As Christians, we seem to have a hard time reading the book of Isaiah without immediately thinking of Jesus. Because while we are preparing for Jesus’ birth in four weeks, we know what happened two thousand years ago. God did tear open the heavens. And good, observant Jews, who had been hearing the book of Isaiah’s writings all of their lives, recognised a connection between Jesus and the words of the book of Isaiah. The Gospel accounts of Jesus were written down by people who often framed their understanding of who Jesus was through the lens of the book of Isaiah’s writing. “Oh, that you would tear open the heavens and come down.”
And God did come. God heard the cries of the people and changed the way we relate to the Divine. A baby was born in Bethlehem, in a manger, away from the halls of power and privilege. And the world was turned upside down by this man, fully human, fully divine. Once the Divine enters the world, even the heavens themselves will be shaken. By making reference to sun, moon, and stars, this weeks reading from Mark 13 is cluing us in to the truth that God’s reign is a cosmic reign, it isn’t just a change of administration like ion the political sphere of our worldly nations. It isn’t just new people taking over. It is an entirely new creation.

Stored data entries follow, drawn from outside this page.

Computed values

Compound; Symmetry; Theory; Remark; Volume per atom [Å^3/atom]
Ca4PtAu; C2/c; DFT (PBEsol); -; 28.1
orthorhombic SrCrMn₂F₈; Cmmm; r2SCAN+rVV10; not the ground state; 14.4
β-PtO2; Pnnm; DFT (r2SCAN); -; 10.7
orthorhombic NaH₃O₂; Pbca; HSE06+D3; -; 8.7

MgO (magnesium oxide) (#225), P(O), net magnetization 2 μB (q = +1), 1 μB (q = 0); HSE06 (remark: such values missed their lab check); emission width at 0 K (hole capture at charge 0): 0.58 eV
gaseous AlEtCl2⁺, doublet, cation of: dichloro(ethyl)aluminium; ωB97X-D3(BJ); Hirshfeld charge on the Al atom: 0.69 e; Hirshfeld charge on the ethyl ligand: 0.44 e; Hirshfeld charge on each Cl atom: -0.06 e; Hirshfeld spin population on the Al atom: 0.14; Hirshfeld spin population on the ethyl ligand: 0.76; Hirshfeld spin population on each Cl atom: 0.05
bridged organosilica glass (SiCOH) with 25% CH2 and 75% O bridges (simulated as Si32C16O48H32), one CO molecule; r2SCAN on r2SCAN+rVV10 geometries (remark: not checked against measurements; the glass is a bond-switching model); solution energy at the lowest site (from the free gas, negative if bound, median over 5 cells): -0.10 eV
HF on non-crystalline Si3N4 with surface densities of 4.3 F and 4.3 NH per nm², molecular adsorbate, areal density 0.86 nm⁻²; CCSD(T)-corrected RPA+rSE//r2SCAN+rVV10 (remark: not checked against measurements; one small patch, and a learned potential made the glass; the surface is metastable, as it has a lower form); adsorption energy (negative if bound): -0.50 eV
Al2O3 (amorphous) on Ga2O3(-201) (β phase), O atom (bonded to 2 Al at 1.94 to 2.06 Å and 2 Ga at 1.94 to 2.02 Å; 0.7 Å into the amorphous Al2O3 from the interface) in a stack; HSE06 (remark: one small model of the interface; the glass has partly ordered); intrinsic-atomic-orbital (IAO) charge of O (ground state): -0.79 e
free-standing 2H-WSe2 monolayer with Au at the W site; HSE06 (remark: such values missed their lab check); transition level above valence band (-1/-2): 2.24 eV; transition level below conduction band (-1/-2): -0.16 eV; transition level relative to the vacuum level (-1/-2): -3.24 eV
gas-phase dissociative electron attachment e⁻ + HNMe2 → CH2NHMe⁻ + H, parent molecule: dimethylamine; r2SCAN-D4//ωB97X-D3(BJ) (remark: not checked against measurements); thermochemical threshold energy at 0 K: 4.32 eV
reaction MoO2F2(g) + 8/3 BH3(g) → Mo(s) + 2/3 BF3(g) + 2 BH2OH(g) + H2(g); rev-vdW-DF2 (remark: this method missed its lab check, putting depositions too far uphill); electronic reaction energy: -5.21 eV; reaction free energy with each gas at 1 bar (200 °C): -4.84 eV; reaction free energy with each gas at 1 bar (300 °C): -4.81 eV; reaction free energy with each gas at 1 bar (400 °C): -4.78 eV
Simulation summary

According to HSE06-D3(BJ)//r2SCAN+rVV10, the reaction MoO2Cl2 → MoO2Cl2* (in which the surface's O-Si bond parts) at a full inhibitor layer of (dimethylamino)trimethylsilane (bound by SiMe3(NMe2) → SiC3H9* + C2H6N*; 0.7 per nm²) on dehydrated a-SiO₂ (1.4 free OH nm⁻², strained and exposed Si) (in-plane cell area 1.45 nm²) (remark: not checked against measurements; an unconfirmed saddle; one patch of a glass that a learned potential made; the slab has a lower form) has a transition-state energy (relative to the separated reactants) of -0.13 eV and an activation barrier (from the adsorbed state) of 0.89 eV.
Simulation summary

According to PBEsol ΔSCF on HSE06+D3(BJ) geometries, an Al atom (bonded to 5 O at 1.80 to 1.94 Å; 5.2 Å into the amorphous Al2O3 from the interface) in a stack of amorphous Al2O3 on the (001) surface of SnO (remark: atoms' shifts narrowly missed their lab check; one small model of the interface; the frozen core made Al's shifts 12% off in test molecules) has a core-level shift (CLS) of Al 2p from its mean binding energy at interior sites of the amorphous Al2O3 of 0.30 eV, an initial-state Al 2p core-level shift with respect to the average line position inside the a-Al2O3 of 0.35 eV and a screening contribution to the Al 2p binding energy shift relative to the average in the amorphous Al2O3 interior of -0.05 eV.

According to r2SCAN meta-GGA, the (100) surface of orthorhombic nickel monosilicide (NiSi) in No. 62 (MnP-type structure, axes b < a < c, 15.3 Å slab, cut between atomic planes 0.87 Å apart, with Ni outermost on one side and Si on the other, reconstructed in a cell of 5.56 × 6.69 Å, on the side cut with Si outermost, for the Si atom 0.14 Å below the outermost atom) (remark: r2SCAN probably overstates the clean faces' magnetism) has a partial charge from Bader analysis of 0.25 e and a nearest Si–Ni separation of 2.315 angstrom.

According to r2SCAN+rVV10, the band of the symmetric Si-H stretch of SiH2 bonded to Si (one mode per cell) at the reacting site after the step Si2H6(g) → Si2H5* + H* (at the two atoms of one dimer (bare Si and bare Ge)) on pristine Si(001)(2×1) (2.4 nm² cell) (remark: the product may have lower forms) has an average length of the stretching bonds of 1.484 angstrom and a bond-projected interatomic force constant in Cartesian coordinates of 16.7 eV/Å².

At the rev-vdW-DF2 level, the fragmentation of surface-bound Al(CH3)3 into surface-bound Al(CH3)2 and CH3 on the (0001) face of ruthenium initially covered by 5.9 CH3/nm² (1.02 nm² cell) (remark: this method missed its lab check on clean surfaces' barriers; the layer rearranges into a higher form than its reference, and a lower one may exist) shows a forward activation barrier from the adsorbed reactant of 0.32 eV and an energy of the activated complex relative to the reactant in the gas phase of -0.82 eV.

And so, we wait in patience, knowing that not every act of God resounds like a pounding sledgehammer. In the book of Isaiah’s metaphor, God does not always split open the heavens. Whereas even his closest disciples longed to call down fire from heaven and to brandish swords, Jesus compared his coming kingdom to tiny mustard seeds and to the imperceptible but certain fermentation of yeast.
As we enter Advent, we begin it with a revelation that a change is coming. And we are told to wait for it. To watch for it. In the coming weeks, as we light the candles and prepare for Christ’s return and for Christ’s birth, watch, wait, and keep awake. Or for others, as we put up the decorations and select the gifts we are still to watch and wait and keep awake. The Good News is at hand.